*Exercise details:* Within the records below is a range that opens at the line with "result | experiment |" and closes at the line with "406 cm⁻¹ | - |". Return that range word for word, both ends included, and only that range.

*Material to process:*
--------------------

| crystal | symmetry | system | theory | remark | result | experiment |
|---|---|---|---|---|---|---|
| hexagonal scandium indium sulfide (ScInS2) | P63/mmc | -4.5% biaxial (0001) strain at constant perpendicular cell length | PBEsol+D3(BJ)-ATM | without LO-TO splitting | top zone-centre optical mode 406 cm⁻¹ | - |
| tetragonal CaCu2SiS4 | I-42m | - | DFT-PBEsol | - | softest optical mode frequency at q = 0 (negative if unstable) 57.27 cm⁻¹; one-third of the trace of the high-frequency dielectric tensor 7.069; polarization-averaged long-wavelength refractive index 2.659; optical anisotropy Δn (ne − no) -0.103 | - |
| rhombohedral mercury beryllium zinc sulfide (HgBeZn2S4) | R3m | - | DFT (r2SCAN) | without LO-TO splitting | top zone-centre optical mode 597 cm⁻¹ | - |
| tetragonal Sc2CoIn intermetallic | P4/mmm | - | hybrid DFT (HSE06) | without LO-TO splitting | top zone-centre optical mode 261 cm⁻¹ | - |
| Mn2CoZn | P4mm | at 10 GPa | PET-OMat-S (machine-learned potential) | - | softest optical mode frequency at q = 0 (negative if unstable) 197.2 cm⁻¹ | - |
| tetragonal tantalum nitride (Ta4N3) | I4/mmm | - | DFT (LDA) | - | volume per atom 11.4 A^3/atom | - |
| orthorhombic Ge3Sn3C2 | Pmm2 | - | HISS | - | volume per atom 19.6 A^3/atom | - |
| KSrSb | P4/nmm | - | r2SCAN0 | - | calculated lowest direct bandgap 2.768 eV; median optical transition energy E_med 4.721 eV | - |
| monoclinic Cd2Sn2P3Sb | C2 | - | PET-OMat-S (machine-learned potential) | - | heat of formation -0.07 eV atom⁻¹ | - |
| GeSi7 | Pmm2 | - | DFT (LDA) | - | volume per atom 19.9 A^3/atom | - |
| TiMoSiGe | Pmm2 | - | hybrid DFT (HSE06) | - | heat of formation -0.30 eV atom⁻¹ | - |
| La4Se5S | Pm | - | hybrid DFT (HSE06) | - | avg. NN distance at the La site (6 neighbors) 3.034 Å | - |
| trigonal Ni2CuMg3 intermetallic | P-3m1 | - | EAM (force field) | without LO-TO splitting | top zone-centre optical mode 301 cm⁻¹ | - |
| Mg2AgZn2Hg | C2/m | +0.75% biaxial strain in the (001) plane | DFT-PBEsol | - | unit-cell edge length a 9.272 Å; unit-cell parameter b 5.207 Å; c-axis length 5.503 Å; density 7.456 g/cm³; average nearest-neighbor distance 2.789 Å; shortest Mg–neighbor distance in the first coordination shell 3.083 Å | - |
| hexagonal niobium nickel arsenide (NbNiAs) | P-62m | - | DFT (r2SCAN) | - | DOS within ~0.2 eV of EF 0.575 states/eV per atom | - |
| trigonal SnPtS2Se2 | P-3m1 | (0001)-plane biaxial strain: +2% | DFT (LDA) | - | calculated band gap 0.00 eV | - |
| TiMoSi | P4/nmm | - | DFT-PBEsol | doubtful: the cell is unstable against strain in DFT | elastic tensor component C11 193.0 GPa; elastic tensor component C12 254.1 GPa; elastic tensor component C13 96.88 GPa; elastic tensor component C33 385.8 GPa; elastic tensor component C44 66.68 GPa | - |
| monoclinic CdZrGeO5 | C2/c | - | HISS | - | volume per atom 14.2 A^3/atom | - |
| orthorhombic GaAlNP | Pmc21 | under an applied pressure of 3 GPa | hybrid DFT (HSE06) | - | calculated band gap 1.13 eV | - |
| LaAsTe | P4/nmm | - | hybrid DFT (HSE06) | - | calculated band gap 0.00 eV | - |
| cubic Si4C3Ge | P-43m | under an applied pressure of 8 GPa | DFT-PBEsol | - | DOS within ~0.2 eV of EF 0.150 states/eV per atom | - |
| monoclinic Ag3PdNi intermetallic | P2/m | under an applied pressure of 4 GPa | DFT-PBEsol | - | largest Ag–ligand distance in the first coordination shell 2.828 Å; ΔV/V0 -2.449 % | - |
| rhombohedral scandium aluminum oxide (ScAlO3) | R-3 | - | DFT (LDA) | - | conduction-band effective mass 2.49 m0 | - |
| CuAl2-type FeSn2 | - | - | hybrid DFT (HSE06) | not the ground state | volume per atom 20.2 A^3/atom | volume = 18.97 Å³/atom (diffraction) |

--------------------

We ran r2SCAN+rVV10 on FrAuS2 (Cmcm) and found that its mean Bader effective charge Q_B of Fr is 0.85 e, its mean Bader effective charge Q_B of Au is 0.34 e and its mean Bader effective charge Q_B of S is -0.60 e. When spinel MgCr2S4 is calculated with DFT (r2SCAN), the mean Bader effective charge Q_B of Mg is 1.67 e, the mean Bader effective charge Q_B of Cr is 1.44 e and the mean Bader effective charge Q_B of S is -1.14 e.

--------------------

*Solution to this problem:*
| crystal | symmetry | system | theory | remark | result | experiment |
|---|---|---|---|---|---|---|
| hexagonal scandium indium sulfide (ScInS2) | P63/mmc | -4.5% biaxial (0001) strain at constant perpendicular cell length | PBEsol+D3(BJ)-ATM | without LO-TO splitting | top zone-centre optical mode 406 cm⁻¹ | - |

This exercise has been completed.